Like locally, powers that be prefer the bottom three skills for employment and ‘following orders’, but have strong antipathy towards higher levels skills and empower citizens.
> “The head and deputy head of the foreign intelligence branch of Russia’s Federal Security Bureau had been arrested for giving dud advice on the invasion.”
I have seen a Twitter thread by a translator purporting to be Igor Sushko (so information quality could be low) that the FSB before the war was asked to run through various hypothetical scenarios not related to an attack on Ukraine. As check-boxes for bureaucrats the result had to be positive for Russia. They were NOT told there would be war – it was concealed from everyone, so they could not prepare any significant intelligence. The FSB is of course being blamed for the lack of accurate intelligence.

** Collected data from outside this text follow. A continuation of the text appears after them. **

DFT results

Calculations on hexagonal Zr3PtPdNiSi3 (P-62m) with DFT-PBEsol yield a volume per atom of 16.0 A^3/atom.

With DFT (LDA), we obtain for CsBrI6 (R-3m) a volume per atom of 42.2 A^3/atom.

Calculations on RhSn2 (Fm-3m) with DFT (LDA) yield a volume per atom of 20.5 A^3/atom. Experiment gives RhSn2 (I4/mcm) a volume of 19.25 Å³/atom (diffraction).

Calculations on hexagonal MnCrB4 (P6/mmm) with DFT-PBEsol yield a volume per atom of 7.4 A^3/atom.

With rev-vdW-DF2, we obtain for monoclinic GaBr2I (C2/m) (under 4 GPa pressure) a volume per atom of 29.8 A^3/atom.

With r²SCAN+D3(BJ), we obtain for Ca3YPt4 (I4/mmm) (+0.75% uniaxial strain along [001]) a volume per atom of 20.5 A^3/atom.

Calculations on NaLiZnO2 (P3m1) with MACE-MPA-0 (machine-learned potential) yield a volume per atom of 11.3 A^3/atom.

With HSE12s, we obtain for hexagonal Hf3Pd2Al3 (P-62m) (-1% [1-100] uniaxial strain) a volume per atom of 18.3 A^3/atom.

With SevenNet-0 (machine-learned potential), we obtain for rhombohedral TaNb4N5 (R-3m) (under 6 GPa pressure) a volume per atom of 10.8 A^3/atom.

With DFT-r2SCAN, we obtain for Nb5Cd (Cmmm) a volume per atom of 18.3 A^3/atom.

With PET-OMat-S+D3(BJ) (machine-learned potential), we obtain for monoclinic C3H6N8O (P21/c) (under 4 GPa pressure) a volume per atom of 8.3 A^3/atom. In the lab, C3H6N8O (P21/c) at ambient pressure shows a volume of 9.62 Å³/atom (116 K, diffraction).

With DFT-PBEsol, we obtain for orthorhombic Al2InAs3 (Cmc21) a volume per atom of 24.5 A^3/atom.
Simulation summary

Within transition-state theory on HSE06-D3(BJ)//r2SCAN+rVV10, tricarbonyl(cycloheptatriene)molybdenum adsorbed on a full inhibitor layer of (dimethylamino)trimethylsilane (bound by SiMe3(NMe2) + H* → SiC3H9* + C2H7N; 2.7 per nm²) on amorphous Al2O3 surface bearing 7.2 OH groups per nm² (surface cell area 1.11 nm²) (remark: not checked against measurements; one patch of a glass that a learned potential made; the slab has a lower form; with estimated vibrations) is found to have an Arrhenius parameter E_a of molecular desorption at 250 °C of 0.75 eV, a log10 k_des (k_des in s⁻¹) for desorption of the intact molecule at 150 °C of 8.9, a log10 k_des (k_des in s⁻¹) for desorption of the intact molecule at 250 °C of 10.7 and a log10 k_des (k_des in s⁻¹) for desorption of the intact molecule at 350 °C of 11.8.
Interstitial N in wurtzite GaN (P63mc) (charge +2, spin 1/2, about C1 symmetry, nucleus: Ga with 4 N at 1.87 to 2.12 Å, 2.12 Å from the atom with the most spin) was studied in DD-PBE0 on HSE06 geometries, where its C_Q(⁶⁹Ga) equals 89.4 MHz and its ∫(ρ↑ − ρ↓) dV over the atom's Voronoi cell equals 0.002 electrons.
An O atom (bonded to 3 Al at 1.84 to 2.14 Å and 1 In at 2.32 Å; 1.1 Å into the amorphous Al2O3 from the interface) in a stack of a-Al2O3 on bixbyite-type In2O3(001) was studied in r2SCAN ΔSCF on HSE06 geometries (remark: atoms' shifts narrowly missed their lab check; one small model of the interface; includes this model's interface dipole), where its core-level O 1s binding-energy shift (relative to the mean line inside the bixbyite In2O3) equals 0.53 eV.
An O monovacancy complexed with C on the O site (V(O)–C(O)) in polar orthorhombic hafnium oxide (Pca2_1, orthorhombic) (charge-state-specific ground-state geometry) was studied in r2SCAN (remark: its two charges lie on unlike sites or axes; not checked against measurements), where its transition level ε(2-/4-) measured from the VBM equals 4.78 eV, its pressure coefficient of the (-2/-4) charge transition level with respect to the valence band edge equals 18 meV/GPa and its pressure coefficient of E_C − ε(-2/-4) equals -7 meV/GPa.
A free-standing (110) slab, 0.67 nm thick, of tungsten (Im-3m, cubic) (thickness: 3 atomic layers, top-side adsorbate: ordered O at 7 atoms/nm², temperature: 300 K, transport direction: [1-1-1]) was studied in PBEsol on rescaled r2SCAN geometries (remark: not checked against measurements), where its Sharvin conductance per unit width equals 8.34 G₀/nm, its ballistic conductance per unit area equals 0.965 ×10¹⁵ S/m², its bulk-normalized ballistic conductance per area equals 1.01, its (σ/τ)/(σ/τ)_bulk at equal constant τ equals 0.573 and its ballistic conductance normalised by that of the bare film for the same transport direction equals 0.649.
Within r2SCAN, Ru on the Li site (Ru(Li)) in ferroelectric lithium tantalate (R3c, rhombohedral) is found to have a net atomic charge of Ru from Bader analysis, defect charge state +5 of 2.26 e, a net atomic charge of Ru from Bader analysis, defect charge state +4 of 2.14 e, a net atomic charge of Ru from Bader analysis, defect charge state +3 of 1.88 e, a net atomic charge of Ru from Bader analysis, defect charge state +2 of 1.54 e, a net atomic charge of Ru from Bader analysis, defect charge state +1 of 1.18 e and a net atomic charge of Ru from Bader analysis, defect charge state -1 of 0.54 e.
Within r2SCAN+rVV10, the reaction NH3(g) → NH2* + H* (dissociative adsorption) at two bonded surface atoms (bare Si and bare Si) on otherwise H-covered Si(110) (1.25 nm² cell) is found to have a difference in zero-point energy between the transition state and the adsorbed state of -0.20 eV, a ΔE_ZPE of the TS with respect to the separated reactants of -0.05 eV, a change in zero-point energy on adsorption, before reaction of 0.15 eV and a zero-point correction to ΔE_rxn, from the separated reactants to the product of -0.01 eV.
Within rev-vdW-DF2, the reaction cyclo[C(CHC)CHCHCHCH]* → CHCHCHC(CH)CHC* on Ru(0001) precovered with 2.0 CN per nm² (1.02 nm² cell) (remark: this method missed its lab check on clean surfaces' barriers) is found to have a forward activation barrier from the adsorbed reactant of 0.99 eV, a reverse activation barrier from the adsorbed product of 0.51 eV and a transition-state energy relative to that on the clean surface, both referenced to the gas phase of 0.01 eV.
The etch step (*O)3SiF + H(g) → (*O)2SiHF + *O• (H• breaking the Si-O back bond, from the Si side) on α-cristobalite SiO2(101) surface with a coverage of 4.9 F/nm² (cell area 1.63 nm²) was studied in HSE06-D3(BJ)//r2SCAN+rVV10 with a CCSD(T) cluster correction (remark: not checked against measurements), where its E_ads of the reactant (negative if bound) equals -0.01 eV and its reaction energy from separated reactants to product equals 2.01 eV.
Within PBE0-D3(BJ)//ωB97X-D3(BJ), the gas-phase ion-pair formation e⁻ + RhCp(PH3) → Rh(PH3)⁺ + Cp⁻ + e⁻ (remark: not checked against measurements; a ground state's spin is unsure) is found to have a thermochemical reaction threshold ΔE(0 K) of 7.95 eV.
Within DD-RSH-CAM, Ce on Ti's site in anatase TiO2 (I41/amd) (remark: a further charge may be stable; not checked against measurements) is found to have a lowest stable charge state q of 0.00 e.
a single Cu adatom at a B step (with a triangular microfacet), with Ru in every second site of its edge, of Cu(111) was studied in transition-state theory on PBEsol (remark: the same calculation in r2SCAN+rVV10 missed its lab check on barriers; the added element's arrangement is assumed), where its downhill hop rate across the step edge, per path, 25 °C equals 780000 s⁻¹, its downhill hop rate across the step edge, per path, 100 °C equals 1.5e+07 s⁻¹, its downhill hop rate across the step edge, per path, 250 °C equals 4.6e+08 s⁻¹ and its downhill hop rate across the step edge, per path, 400 °C equals 3e+09 s⁻¹.
Al0.75Sc0.25N, layered hexagonal, buckling suppressed by constraint, La dopant on 8.33% of cation sites (Al32Sc12La4N48 SQS supercell, one configuration, coherent with wurtzite (0001) at 0% biaxial strain) was studied in HSE06 on r2SCAN+rVV10 geometries (remark: not checked against measurements), where its energy of the highest occupied state measured from the wurtzite film's, with the anions as the common reference equals 0.75 eV and its bottom of the conduction band relative to that in the wurtzite film after aligning at the anion sites equals -0.48 eV.
Within r2SCAN+rVV10 with HSE06 band edges, Cr on the Ga site (Cr(Ga)) in gallium antimonide (remark: an unsure finite-size correction; spin-orbit coupling matters here, and is left out; less sure for a partly filled d or f shell; this method missed its lab check) is found to have a transition level ε(0/1-) measured from the VBM of 0.46 eV and a transition level ε(0/1-) measured down from the CBM of 0.42 eV.
Within HSE06 on r2SCAN geometries, a Zn atom (with a share of the trapped electrons; neighbours O at 1.90 and 1.94 Å; nearest metal In at 2.61 Å; 2.83 Å from the defect) at an O vacancy holding one H (charge -1; as H on metal; the missing O was bonded to 1 Ga and 2 Zn; nearest metals Ga at 1.6 Å, Zn at 2.4 Å, Zn at 2.8 Å, Zn at 3.3 Å and Ga at 3.3 Å) in low-density a-InGaZnO4 model with ρ = 5.53 g·cm⁻³ (remark: such values missed their lab check; a learned potential made the glass; metals trap two of the electrons, and in HSE06 such forms are almost never as stable as charge +1) is found to have a ⁶⁷Zn C_Q of 45.6 MHz and an EFG tensor asymmetry of 0.40.
Within LAK on r2SCAN geometries, an O atom (bonded to 3 In and 1 Zn; to 3 In without the defect; 3.74 Å from the defect) at an O vacancy holding two H (charge 0; as two H on metals; the missing O was bonded to 1 In, 1 Ga and 2 Zn; nearest metals In at 1.9 Å, Ga at 2.0 Å, Zn at 2.1 Å, Zn at 2.2 Å and Zn at 3.6 Å) in a-In–Ga–Zn–O with cation ratio In:Ga:Zn = 2:1:1 (remark: such values missed their lab check; a learned potential made the glass) is found to have an electric quadrupole coupling constant C_Q of the O-17 nucleus of 3.78 MHz.
a 180° domain wall lying on (10-10) in R3c LiNbO3 (the X wall) was studied in r2SCAN+rVV10 (remark: not checked against measurements; the cell's two walls differ), where its domain wall energy equals 195.4 mJ/m², its activation energy per unit area for moving the entire domain wall one step equals 23.0 mJ/m² and its activationless field for motion of the whole domain wall at 0 K equals 3.5 MV/cm.
Within r2SCAN ΔSCF on HSE06 geometries, a Si atom (bonded to 3 O at 1.61 to 1.72 Å; 1.4 Å from the defect's centre; 6.5 Å into the amorphous SiO2 from the interface) at an O vacancy (charge 0; 5.9 Å into the amorphous SiO2 from the interface) in a stack of amorphous Al2O3 film on amorphous SiO2 (remark: atoms' shifts narrowly missed their lab check; one small model of the interface; the frozen core made Si's shifts 12% too large in test molecules) is found to have a change in the same atom's Si 2p binding energy on introducing the defect of -0.97 eV.
An O atom (neighbours Zn at 1.94 Å (which has 4 O), Zn at 1.97 Å (5 O), Zn at 2.02 Å (4 O), In at 2.13 Å (4 O); 3.2 Å from the defect) at an O vacancy (charge +1; the missing O was bonded to 1 In, 1 Ga and 1 Zn; nearest metals In at 2.1 Å, Ga at 2.2 Å, Zn at 2.4 Å, Zn at 3.2 Å and Ga at 3.2 Å) in a-In–Ga–Zn–O with cation ratio In:Ga:Zn = 1:3:6 was studied in HSE06 on r2SCAN geometries (remark: not checked against measurements; a learned potential made the glass; it may ionize in a larger cell; this form is never the stable one in HSE06), where its Fermi contact coupling A_iso of ¹⁷O equals -53.1 MHz, its smallest-magnitude ¹⁷O A-tensor principal component equals -45.7 MHz, its principal ¹⁷O hyperfine coupling constant of intermediate magnitude equals -45.9 MHz and its ¹⁷O hyperfine principal value (largest in magnitude) equals -67.8 MHz.
the aqueous cleavage of the In-N bond of [In(OH)3-NH2]⁻ (a cluster model of InN in an alkali) by OH⁻ (3 further explicit waters, etchant at 1 mol/L, hydrolysis) was studied in r2SCAN-D4/SMD//B3LYP-D4 (remark: this method missed its lab check; continuum solvation is poor at so high a charge; includes the metal's uptake of water; the metal may hold too few waters), where its Gibbs free energy of the reactant complex relative to the separated reactants at 25 °C equals -43.4 kJ mol⁻¹, its relative Gibbs free energy of the In–N cleavage TS at 25 °C (separated reactants = 0) equals -20.2 kJ mol⁻¹ and its relative Gibbs energy of the post-reaction complex (25 °C, separated reactants as zero) equals -33.7 kJ mol⁻¹.
Zr on the Te site (Zr(Te)) in α-tellurium dioxide (P4_12_12, tetragonal) was studied in DD-RSH-CAM (remark: this charge state isn't settled), where its Zr–O nearest-neighbour bond length for charge -2 equals 1.99 Å and its zirconium displacement from the lattice site in the -2 charge state equals 0.23 Å.
Within r2SCAN with a full core hole, an O atom (neighbours Ga at 1.85 Å (which has 4 O), Ga at 1.97 Å (5 O), In at 2.10 Å (5 O)) in a-In–Ga–Zn–O with cation ratio In:Ga:Zn = 1:2:1 (quenched, defect-free, sample ID 2, 1 eV broadening applied, energy calibrant: measured ZnO peak) (remark: not checked against measurements; a learned potential made the glass) is found to have an oxygen K-edge photoabsorption cross section at peak 1 of 2 of 0.90 Mb and a σ_peak (O K-edge, 2nd of 2 peaks) of 1.12 Mb.
A free-standing (110) slab, 0.41 nm thick, of iridium (Fm-3m, cubic) (3 atomic layers thick, [001] transport direction, T = 300 K) was studied in PBEsol + non-self-consistent spin-orbit coupling on rescaled r2SCAN geometries (remark: not checked against measurements), where its ballistic electrical conductance per unit width with a rigid -0.2 eV shift of the Fermi level equals 5.12 G₀/nm, its ballistic electrical conductance per unit width with a rigid -0.1 eV shift of the Fermi level equals 5.65 G₀/nm, its ballistic electrical conductance per unit width with a rigid +0.1 eV shift of the Fermi level equals 6.87 G₀/nm and its ballistic electrical conductance per unit width with a rigid +0.2 eV shift of the Fermi level equals 7.19 G₀/nm.
Within ωB97M-V//ωB97X-D3(BJ), gaseous SnMe3(CH2SiMe3) (name: trimethyl(trimethylsilylmethyl)tin) (remark: not checked against measurements) is found to have a first vertical ionization energy of 9.09 eV and an adiabatic ionisation energy of 8.28 eV.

Additionally, the Chechnyan leader Kadyrov was angry with Putin because his team sent in to kidnap/ kill Zelenskyy was “absolutely demolished before they even had a chance to fight and they got blown to pieces“.
Furthermore, even if they kill Zelenskyy, occupation would be difficult at best and a regular puppet government would be dismantled as soon as most Russian forces withdrew. There would even be difficulties choosing a puppet governor, with no clear candidate being satisfactory.
Further issues are
Read the same, was interesting and plausible in that it was more about the longstanding and ingrained dynamics of the bureaucracy, authority, information and decision making, without making many explicit claims of the moment.
LOL, when we close down RT, it is good. When Putin close media outlets financed by the West, it is bad. Do you know why? Because we are the good guys, and we have the right stuff. Hoo-ha!